1. ## Limits At Infinity With Radical

I am reading an example about evaluating limits at infinity. The function in the example is $\displaystyle f(x) = \frac{3x -2}{\sqrt{2x^2 + 1}}$. What I am confused about is why do that put a negative sign in front of the radical when they are evaluating the limit of the function at negative infinity?

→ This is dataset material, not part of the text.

r²SCAN predicts that Ag1 Mg1 Sr2 in P4/mmm has an elastic constant (C11) of 41.0 GPa, an elastic constant (C12) of 15.4 GPa, an elastic constant (C13) of 20.3 GPa, an elastic constant (C33) of 31.0 GPa, an elastic constant (C44) of 13.5 GPa and an elastic constant (C66) of 16.6 GPa.
r2SCAN+U predicts that F8 Pu2 U1 in C2/m has a formation energy of -3.91 eV/atom.
HSE06 gives Fe3 O10 Sr4 in P-1 a calculated band gap of 0.86 eV.
r²SCAN predicts that La3Mn2Si2N3 in I4/mmm has an electrons per atom (filled shells, La 5d) of 1.6, a band centre from the Fermi level (filled shells, La 5d) of -2.70 eV, an electrons per atom (filled shells, La 4f) of 0.2, a band centre from the Fermi level (filled shells, La 4f) of -2.13 eV, an electrons per atom (filled shells, Mn 3d) of 5.8 and a band centre from the Fermi level (filled shells, Mn 3d) of -2.30 eV.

2. ## Re: Limits At Infinity With Radical

Originally Posted by Bashyboy
I am reading an example about evaluating limits at infinity. The function in the example is $\displaystyle f(x) = \frac{3x -2}{\sqrt{2x^2 + 1}}$. What I am confused about is why do that put a negative sign in front of the radical when they are evaluating the limit of the function at negative infinity?
Is this the question, $\displaystyle {\lim _{x \to - \infty }}\frac{3x -2}{\sqrt{2x^2 + 1}}=-\frac{3}{\sqrt2}~?$

If it is then note that for $\displaystyle x<0$ the numerator is negative and the denominator is positive.

3. ## Re: Limits At Infinity With Radical

Yes, that's what I was asking. I was just wondering if there was a reason for that.

4. ## Re: Limits At Infinity With Radical

Originally Posted by Bashyboy
Yes, that's what I was asking. I was just wondering if there was a reason for that.
You have $\displaystyle \frac{-}{+}=-$